The Dark Side of the Moon, Nick Mason later said, was the band’s ‘last willing collaboration. After that everything … was like drawing teeth; ten years of hanging on to a married name and not having the courage to get divorced.’ The Floyd albums that followed, from Wish You Were Here in 1975 to The Final Cut in 1983 are shorter on collaboration, edging ever closer to a Lennonesque outpouring, with, to my ears, diminishing returns.
Writing of Pink Floyd in his 2003 anthology The People’s Music, Ian MacDonald commented: ‘The popularity of their work, in all its disconsolate cheerlessness, is one of the most remarkable cultural facts of late twentieth century British life.’ Had he lived, MacDonald would have seen the classic Floyd line-up (Waters, Gilmour, Wright and Mason) reformed for one last show at Live 8 in 2005 and the joyous reception they got for a powerful and note-perfect performance. ‘Pigs Have Flown’ reads the hopeful, homemade banner one couple holds.

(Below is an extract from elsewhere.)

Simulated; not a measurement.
{"series": "Ions by the loss of NH3 from MCl2(NH3), in the gas", "what_changes": "the central atom, M", "about": "These values are gathered from the members' own records, and the series may have further members that aren't given here. A pair of members is compared in the methods that have both. The methods disagree on it if two put it in opposite orders, each by more than any stated margin, and it's otherwise too close to tell if one is within that margin. Signs are counted likewise. A percentage is null where the mean size is within the margin. Agreement between methods doesn't show that they're right.", "quantities": [{"quantity": "the threshold at 0 K of dissociative ionisation, in eV", "methods_and_checks": ["A threshold is the least energy that an electron has to bring for the parts at rest, with no barrier or resonance calculated, and a negative one means that the step gives out energy. Single points in PySCF, in a triple-zeta basis with diffuse functions (quadruple zeta for CCSD(T)), on ωB97X-D3(BJ) structures, with a shared spin–orbit shift and, unless the value is vertical, zero-point energy. A member may never have been made. The check that follows covers only the members that are marked as within it. On 16 measured thresholds of dissociative ionisation (of halomethanes, three hydrides and three carbonyls), ωB97M-V is off by a mean of 0.25 eV (2.1%), which passes the limit of 3% that was set beforehand, as do its trends."], "members": [{"member": "e⁻ + HfCl2(NH3) → HfCl2⁺ + NH3 + 2 e⁻", "note": "In ωB97M-V, HfCl2(NH3) is a mixture of spins (⟨S²⟩ is 0.24, against 0.00 for a pure singlet), and no energy is corrected for that.", "ωB97M-V": 8.42, "PBE0-D3(BJ)": 8.28, "r²SCAN-D4": 8.28, "B2GP-PLYP-D3(BJ)": 8.29, "CCSD(T)": 8.38}, {"member": "e⁻ + CoCl2(NH3) → CoCl2⁺ + NH3 + 2 e⁻", "ωB97M-V": 11.89, "PBE0-D3(BJ)": 11.51, "r²SCAN-D4": 11.06, "B2GP-PLYP-D3(BJ)": 11.72, "CCSD(T)": 11.75}, {"member": "e⁻ + NiCl2(NH3) → NiCl2⁺ + NH3 + 2 e⁻", "note": "The methods disagree on the spin of NiCl2⁺: the quartet is lower in PBE0-D3(BJ) and r²SCAN-D4, by up to 0.57 eV. The relaxed NiCl2⁺ is taken as the doublet in every method. In ωB97M-V, NiCl2⁺ is a mixture of spins (⟨S²⟩ is 1.50, against 0.75 for a pure doublet), and no energy is corrected for that.", "ωB97M-V": 12.57, "PBE0-D3(BJ)": 12.46, "r²SCAN-D4": 12.52, "B2GP-PLYP-D3(BJ)": 12.67, "CCSD(T)": 12.8}, {"member": "e⁻ + ZnCl2(NH3) → ZnCl2⁺ + NH3 + 2 e⁻", "ωB97M-V": 12.58, "PBE0-D3(BJ)": 12.3, "r²SCAN-D4": 12.13, "B2GP-PLYP-D3(BJ)": 12.55, "CCSD(T)": 12.62}, {"member": "e⁻ + BCl2(NH3) → BCl2⁺ + NH3 + 2 e⁻", "ωB97M-V": 8.27, "PBE0-D3(BJ)": 8.61, "r²SCAN-D4": 8.58, "B2GP-PLYP-D3(BJ)": 8.35, "CCSD(T)": 8.41}, {"member": "e⁻ + AlCl2(NH3) → AlCl2⁺ + NH3 + 2 e⁻", "ωB97M-V": 8.85, "PBE0-D3(BJ)": 9.13, "r²SCAN-D4": 9.16, "B2GP-PLYP-D3(BJ)": 8.96, "CCSD(T)": 9.0}, {"member": "e⁻ + GaCl2(NH3) → GaCl2⁺ + NH3 + 2 e⁻", "ωB97M-V": 9.04, "PBE0-D3(BJ)": 9.11, "r²SCAN-D4": 9.24, "B2GP-PLYP-D3(BJ)": 9.04, "CCSD(T)": 9.06}, {"member": "e⁻ + InCl2(NH3) → InCl2⁺ + NH3 + 2 e⁻", "ωB97M-V": 8.99, "PBE0-D3(BJ)": 9.02, "r²SCAN-D4": 9.15, "B2GP-PLYP-D3(BJ)": 9.0, "CCSD(T)": 9.01}, {"member": "e⁻ + SiCl2(NH3) → SiCl2⁺ + NH3 + 2 e⁻", "ωB97M-V": 10.47, "PBE0-D3(BJ)": 10.4, "r²SCAN-D4": 10.24, "B2GP-PLYP-D3(BJ)": 10.36, "CCSD(T)": 10.46}, {"member": "e⁻ + GeCl2(NH3) → GeCl2⁺ + NH3 + 2 e⁻", "ωB97M-V": 10.97, "PBE0-D3(BJ)": 10.91, "r²SCAN-D4": 10.88, "B2GP-PLYP-D3(BJ)": 10.93, "CCSD(T)": 10.99}, {"member": "e⁻ + SnCl2(NH3) → SnCl2⁺ + NH3 + 2 e⁻", "ωB97M-V": 10.85, "PBE0-D3(BJ)": 10.77, "r²SCAN-D4": 10.75, "B2GP-PLYP-D3(BJ)": 10.87, "CCSD(T)": 10.9}], "agreement": {"margin": 0.05, "all methods": {"on_each_member's_sign": {"agree": 11, "disagree": 0}, "on_each_pair's_order": {"agree": 50, "disagree": 2, "too_close_to_tell": 3}}, "PBE0-D3(BJ) against ωB97M-V": {"on_each_member's_sign": {"agree": 11, "disagree": 0}, "on_each_pair's_order": {"agree": 50, "disagree": 2, "too_close_to_tell": 3}, "mean_difference": -0.0364, "mean_absolute_difference_as_percent_of_the_mean_size": 1.6, "mean_absolute_difference_in_changes_between_members_as_percent_of_their_mean_size": 12.8}, "r²SCAN-D4 against ωB97M-V": {"on_each_member's_sign": {"agree": 11, "disagree": 0}, "on_each_pair's_order": {"agree": 51, "disagree": 1, "too_close_to_tell": 3}, "mean_difference": -0.0827, "mean_absolute_difference_as_percent_of_the_mean_size": 2.5, "mean_absolute_difference_in_changes_between_members_as_percent_of_their_mean_size": 20.1}, "B2GP-PLYP-D3(BJ) against ωB97M-V": {"on_each_member's_sign": {"agree": 11, "disagree": 0}, "on_each_pair's_order": {"agree": 51, "disagree": 1, "too_close_to_tell": 3}, "mean_difference": -0.0145, "mean_absolute_difference_as_percent_of_the_mean_size": 0.7, "mean_absolute_difference_in_changes_between_members_as_percent_of_their_mean_size": 5.8}, "CCSD(T) against ωB97M-V": {"on_each_member's_sign": {"agree": 11, "disagree": 0}, "on_each_pair's_order": {"agree": 51, "disagree": 0, "too_close_to_tell": 4}, "mean_difference": 0.0436, "mean_absolute_difference_as_percent_of_the_mean_size": 0.8, "mean_absolute_difference_in_changes_between_members_as_percent_of_their_mean_size": 5.9}}}, {"quantity": "the threshold at 0 K of dissociative attachment, with the electron on what remains, in eV", "methods_and_checks": ["A threshold is the least energy that an electron has to bring for the parts at rest, with no barrier or resonance calculated, and a negative one means that the step gives out energy. Single points in PySCF, in a triple-zeta basis with diffuse functions (quadruple zeta for CCSD(T)), on ωB97X-D3(BJ) structures, with a shared spin–orbit shift and, unless the value is vertical, zero-point energy. A member may never have been made. Thresholds of attachment aren't checked against measurements."], "members": [{"member": "e⁻ + HfCl2(NH3) → HfCl2⁻ + NH3", "note": "In ωB97M-V, HfCl2(NH3) is a mixture of spins (⟨S²⟩ is 0.24, against 0.00 for a pure singlet), and no energy is corrected for that.", "ωB97M-V": -0.49, "PBE0-D3(BJ)": -0.4, "r²SCAN-D4": -0.3, "B2GP-PLYP-D3(BJ)": -0.52, "CCSD(T)": -0.58}, {"member": "e⁻ + CoCl2(NH3) → CoCl2⁻ + NH3", "note": "In the reference determinant of B2GP-PLYP-D3(BJ), CoCl2⁻ is a mixture of spins (⟨S²⟩ is 2.17, against 2.00 for a pure triplet), which makes B2GP-PLYP-D3(BJ) less sure.", "ωB97M-V": -1.46, "PBE0-D3(BJ)": -1.31, "r²SCAN-D4": -1.43, "B2GP-PLYP-D3(BJ)": -1.6, "CCSD(T)": -1.35}, {"member": "e⁻ + NiCl2(NH3) → NiCl2⁻ + NH3", "ωB97M-V": -1.77, "PBE0-D3(BJ)": -1.63, "r²SCAN-D4": -1.46, "B2GP-PLYP-D3(BJ)": -2.2, "CCSD(T)": -1.81}, {"member": "e⁻ + ZnCl2(NH3) → ZnCl2⁻ + NH3", "ωB97M-V": -0.25, "PBE0-D3(BJ)": -0.28, "r²SCAN-D4": -0.32, "B2GP-PLYP-D3(BJ)": -0.23, "CCSD(T)": -0.15}, {"member": "e⁻ + BCl2(NH3) → BCl2⁻ + NH3", "ωB97M-V": -0.36, "PBE0-D3(BJ)": 0.01, "r²SCAN-D4": 0.01, "B2GP-PLYP-D3(BJ)": -0.18, "CCSD(T)": -0.36}, {"member": "e⁻ + AlCl2(NH3) → AlCl2⁻ + NH3", "ωB97M-V": -1.31, "PBE0-D3(BJ)": -1.03, "r²SCAN-D4": -0.89, "B2GP-PLYP-D3(BJ)": -1.1, "CCSD(T)": -1.17}, {"member": "e⁻ + GaCl2(NH3) → GaCl2⁻ + NH3", "ωB97M-V": -2.2, "PBE0-D3(BJ)": -2.04, "r²SCAN-D4": -1.97, "B2GP-PLYP-D3(BJ)": -2.1, "CCSD(T)": -2.16}, {"member": "e⁻ + InCl2(NH3) → InCl2⁻ + NH3", "ωB97M-V": -2.41, "PBE0-D3(BJ)": -2.33, "r²SCAN-D4": -2.28, "B2GP-PLYP-D3(BJ)": -2.47, "CCSD(T)": -2.47}, {"member": "e⁻ + SiCl2(NH3) → SiCl2⁻ + NH3", "ωB97M-V": -0.23, "PBE0-D3(BJ)": -0.36, "r²SCAN-D4": -0.43, "B2GP-PLYP-D3(BJ)": -0.31, "CCSD(T)": -0.33}, {"member": "e⁻ + GeCl2(NH3) → GeCl2⁻ + NH3", "ωB97M-V": -0.58, "PBE0-D3(BJ)": -0.59, "r²SCAN-D4": -0.63, "B2GP-PLYP-D3(BJ)": -0.57, "CCSD(T)": -0.6}, {"member": "e⁻ + SnCl2(NH3) → SnCl2⁻ + NH3", "ωB97M-V": -0.69, "PBE0-D3(BJ)": -0.69, "r²SCAN-D4": -0.72, "B2GP-PLYP-D3(BJ)": -0.67, "CCSD(T)": -0.69}], "agreement": {"margin": 0.05, "all methods": {"on_each_member's_sign": {"agree": 10, "disagree": 0, "too_close_to_tell": 1}, "on_each_pair's_order": {"agree": 47, "disagree": 4, "too_close_to_tell": 4}}, "PBE0-D3(BJ) against ωB97M-V": {"on_each_member's_sign": {"agree": 10, "disagree": 0, "too_close_to_tell": 1}, "on_each_pair's_order": {"agree": 51, "disagree": 2, "too_close_to_tell": 2}, "mean_difference": 0.1, "mean_absolute_difference_as_percent_of_the_mean_size": 12.3, "mean_absolute_difference_in_changes_between_members_as_percent_of_their_mean_size": 18.0}, "r²SCAN-D4 against ωB97M-V": {"on_each_member's_sign": {"agree": 10, "disagree": 0, "too_close_to_tell": 1}, "on_each_pair's_order": {"agree": 49, "disagree": 3, "too_close_to_tell": 3}, "mean_difference": 0.121, "mean_absolute_difference_as_percent_of_the_mean_size": 17.3, "mean_absolute_difference_in_changes_between_members_as_percent_of_their_mean_size": 25.9}, "B2GP-PLYP-D3(BJ) against ωB97M-V": {"on_each_member's_sign": {"agree": 11, "disagree": 0}, "on_each_pair's_order": {"agree": 50, "disagree": 2, "too_close_to_tell": 3}, "mean_difference": -0.0182, "mean_absolute_difference_as_percent_of_the_mean_size": 10.9, "mean_absolute_difference_in_changes_between_members_as_percent_of_their_mean_size": 20.4}, "CCSD(T) against ωB97M-V": {"on_each_member's_sign": {"agree": 11, "disagree": 0}, "on_each_pair's_order": {"agree": 52, "disagree": 0, "too_close_to_tell": 3}, "mean_difference": 0.00727, "mean_absolute_difference_as_percent_of_the_mean_size": 6.0, "mean_absolute_difference_in_changes_between_members_as_percent_of_their_mean_size": 10.4}}}]}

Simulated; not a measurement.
{"material": "amorphous Al₀.₇Zn₀.₃O₁.₃₅ on GaN", "family": "amorphous insulators on GaN and silicon carbide", "design": {"channel": "GaN", "host": "Al", "guest": "Zn", "share": 0.3, "nitrogen": 0}, "what": "one periodic stack of amorphous Al₀.₇Zn₀.₃O₁.₃₅ and GaN(0001), with two interfaces", "formula": "Al40Ga120Zn17H18N120O86", "method": "Quenched from the melt with the learned potential PET-MAD, and partly relaxed in r²SCAN with the channel's inner planes held. The barriers use this stack's line-up, HSE06 edges for the channel, and dielectric-dependent PBE0 edges for the vibrating glass. The channel is two mirrored halves, whose backs are capped with hydrogen and face each other across a gap.", "check_against_measurements": {"summary": "Barriers for holes were compared with 18 photoemission values from three groups, mostly of simple oxides on GaN. A change of insulator within one group's values was 0.63 eV off, against 1.03 eV for predicting no change, but among the metal oxides alone it was hardly better than predicting no change. Barriers for electrons failed the same check (1.6 eV off, no better than no change), and oxynitrides, the interface's own dipole and the other properties are unchecked.", "properties": {"barrier for holes": {"bar": "missed, with an error in a change of 0.63 eV, where 0.5 was allowed and predicting no change gives 1.03", "least_change_taken_as_resolved": "0.65 eV"}}, "failed": {"barrier for electrons": "an error in a change of 1.63 eV, against a bar of 0.50 and 1.60 for predicting no change"}}, "known_limit": "Against 12 measured cases on GaN and SiC, ten of this method's conduction edges were within about 0.8 eV, as often high as low. MgO's was about 3 eV too low, and that of an oxide of Al and Ti 1.5 eV too high. So a change in the barrier for electrons between insulators was no better than predicting none.", "caveats": ["By our own rule, a cell is partly crystallised if its cations' strongest Bragg peak is over half a perfect crystal's. Glassy ones have 0.15 to 0.4 of it, and some lie between.", "The hybrid's gaps of these glasses can miss those of real films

The camera lingers on them as they smile and sing together what MacDonald calls those ‘intrinsically depressive utterances’ – songs about the inexorable passage of time, the friends and family lost on the way, the ebbing of childhood hopes. Life, in fact.
Roger Waters cuts the strangest figure at that final concert. I had imagined him dour and melancholic but at Live 8 he came across as downright cheerful, sixty-something and looking well on it, dressed in a light-coloured shirt, bizarrely miming the words as Gilmour sang them, playing his Fender bass like he is all of a sudden living his best life. (The earlier Live Aid, in 1985, had likewise caught him in good humour, prompting him to an uncharacteristic and – as it inevitably turned out – disappointed romanticism in the song ‘The Tide is Turning’). At Live 8, after the band had gathered a tad unwillingly for a group hug, it was Gilmour who brought things back to reality. This was a one-off. There would be no comeback tour or anticlimactic album. Nor has there been. Nor will there be, Rick Wright having died in 2008.
The Dark Side of the Moon has had a relatively low-key commemoration of its half century – a live version from 1974 has been belatedly reissued and, more interesting, a reimagining by Waters, the album remade in full with something like the Plastic Ono Band minimalism he had wanted at the time. ‘Free Four’, a track from the 1972 soundtrack album Obscured by Clouds that sounds in the original positively jaunty, is revisited here, the lyrics of it recited by way of introduction. Stripped of their cheery melody, they darken and grow poignant – ‘You get your chance to try, in the twinkling of an eye, eighty years with luck or even less.’ Roger Waters, of course, turned eighty this year and the two remaining members of the band are there or thereabouts. See also the Beatles and the Rolling Stones who are of the same vintage and who, this year, have returned for what must surely be among their final outings. Enjoy them while you can. The sixties and the people who helped make that decade the peak of (mild) postwar optimism are fading fast.